Once the line containing "Computed values" has been copied, stop; copy every line before it exactly, beginning with the first line of the material below.

----

Calculated properties

At the r2SCAN level, Li4BeSiO2N2 (Pmmn) shows a volume of 10 Å³ per atom.

According to r²SCAN+rVV10, ScMnAl (P4/nmm) has a volume of 19 Å³ per atom.

According to r2SCAN, TaRu16Si15 (P4/mmm) has a volume of 13 Å³ per atom.

At the r2SCAN level, Sc4N (P2/m) shows a volume of 19 Å³ per atom.

At the r2SCAN level, Zr2MoReN4 (Pmn2_1) shows a volume of 11 Å³ per atom.

According to r2SCAN, Ni4AlSi3 (Pm) has a volume of 12 Å³ per atom.

According to r²SCAN+U+rVV10, Bi2Fe2O5 (P-3) has a volume of 14 Å³ per atom.

According to r²SCAN+U, Ba3Ni2SeO9 (R3m) has a volume of 13 Å³ per atom.

At the r2SCAN level, Cr6C (P4/mmm) shows a volume of 12 Å³ per atom.

According to r2SCAN, T2-MgAl2C2 has a volume of 11 Å³ per atom. In experiments on it, the volume is 11.49 Å³/atom (298 K, diffraction).

At the r²SCAN+U+rVV10 level, Ni2SnRuO6 (R3) shows a volume of 11 Å³ per atom.

At the r2SCAN level, VWCu2 (P-3) shows a volume of 13 Å³ per atom.

According to r²SCAN+rVV10, KNbMoO6 (P4bm) has a volume of 14 Å³ per atom.

At the r²SCAN+rVV10 level, TlSnO3 (R-3) shows a volume of 15 Å³ per atom.

At the r²SCAN+rVV10 level, Co3TiS5 (P-3m1) shows a volume of 15 Å³ per atom.

According to r2SCAN, Al4SiC2 (R-3m) has a volume of 13 Å³ per atom.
* Ta5S8 (space group C2/m, monoclinic), at 4.5 GPa: r²SCAN+D3(BJ) longest distance from S to its first shell of neighbours 2.516 Å, change in volume -4.788 %
* VSCl (space group C2/m), -1.6% uniaxial strain along [010]: r²SCAN+D3(BJ) longest distance from S to its first shell of neighbours 2.273 Å, mean transverse strain 0.315 %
Computed values

L12 TiCo$_{3}$ (Pm$\bar{3}$m), (110) biaxial strain, ε = -1.5% | DFT-PBEsol | average electron speed at the Fermi level: 2.440 10⁵ m/s | spin polarization near E$_{F}$: -20.53 % | maximum local spin moment: 0.225 Bohr magnetons | mean in-plane stress σ$_{∥}$ (positive = tensile): -4.402 GPa
LuBiC$_{3}$N$_{6}$ (R3) | DFT-PBEsol | calculated E$_{gap}$: 2.7 eV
First-principles data

Te₈Ti₃Zr, neutral Zr_Ti center in a sheet, 36-atom host supercell by r2SCAN+rVV10 => calculated E_gap (HOMO-LUMO) 0.000 eV
Ge₂S₉SeSn₈ (P1, #1), neutral Se_S center (site 2 of 9), 40-atom host supercell by DFT-PBEsol (remark: doubtful: the k-points may have missed a band edge, or a crossing of bands) => calculated E_gap (HOMO-LUMO) 0.047 eV
In₂NP (P3m1, #156), C_N center (site 2 of 4), on 1 of 12 sublattice sites by DFT-r2SCAN => calculated E_gap (HOMO-LUMO) 0.000 eV
As₄Ga₃In₃Sb₂ (Pm, #6), neutral Ga_Sb center (next to 1 Ga and 3 In), 24-atom host supercell by DFT-HSE06 => calculated E_gap (HOMO-LUMO) 0.000 eV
Calculated properties

Formula	Space group	Case	Method	Remark	Result	experimental value
CoCd6	R-3, no. 148	-	HSE06	-	calculated E_g 0.0 eV	-
tetragonal perovskite SnSrO3	-	-1.2% uniaxial strain along [110]	HSE06	-	calculated E_g 3.6 eV	unstrained SnSrO3 (orthorhombic, Pnma): optical gap 3.88 eV (powder, UV-Vis reflectance)
Au2HgSiSe4	Pmn21	-	PET-OMAD-S (machine-learned potential)	-	E_form -0.1 eV/atom	-
Te2Se	P63mc	+3% uniaxial strain along [0001]	r2SCAN+D3(BJ)	doubtful	hole effective mass (harmonic mean over directions) 0.364 m0	-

----

WRITTEN RESPONSE:
Calculated properties

At the r2SCAN level, Li4BeSiO2N2 (Pmmn) shows a volume of 10 Å³ per atom.

According to r²SCAN+rVV10, ScMnAl (P4/nmm) has a volume of 19 Å³ per atom.

According to r2SCAN, TaRu16Si15 (P4/mmm) has a volume of 13 Å³ per atom.

At the r2SCAN level, Sc4N (P2/m) shows a volume of 19 Å³ per atom.

At the r2SCAN level, Zr2MoReN4 (Pmn2_1) shows a volume of 11 Å³ per atom.

According to r2SCAN, Ni4AlSi3 (Pm) has a volume of 12 Å³ per atom.

According to r²SCAN+U+rVV10, Bi2Fe2O5 (P-3) has a volume of 14 Å³ per atom.

According to r²SCAN+U, Ba3Ni2SeO9 (R3m) has a volume of 13 Å³ per atom.

At the r2SCAN level, Cr6C (P4/mmm) shows a volume of 12 Å³ per atom.

According to r2SCAN, T2-MgAl2C2 has a volume of 11 Å³ per atom. In experiments on it, the volume is 11.49 Å³/atom (298 K, diffraction).

At the r²SCAN+U+rVV10 level, Ni2SnRuO6 (R3) shows a volume of 11 Å³ per atom.

At the r2SCAN level, VWCu2 (P-3) shows a volume of 13 Å³ per atom.

According to r²SCAN+rVV10, KNbMoO6 (P4bm) has a volume of 14 Å³ per atom.

At the r²SCAN+rVV10 level, TlSnO3 (R-3) shows a volume of 15 Å³ per atom.

At the r²SCAN+rVV10 level, Co3TiS5 (P-3m1) shows a volume of 15 Å³ per atom.

According to r2SCAN, Al4SiC2 (R-3m) has a volume of 13 Å³ per atom.
* Ta5S8 (space group C2/m, monoclinic), at 4.5 GPa: r²SCAN+D3(BJ) longest distance from S to its first shell of neighbours 2.516 Å, change in volume -4.788 %
* VSCl (space group C2/m), -1.6% uniaxial strain along [010]: r²SCAN+D3(BJ) longest distance from S to its first shell of neighbours 2.273 Å, mean transverse strain 0.315 %
Computed values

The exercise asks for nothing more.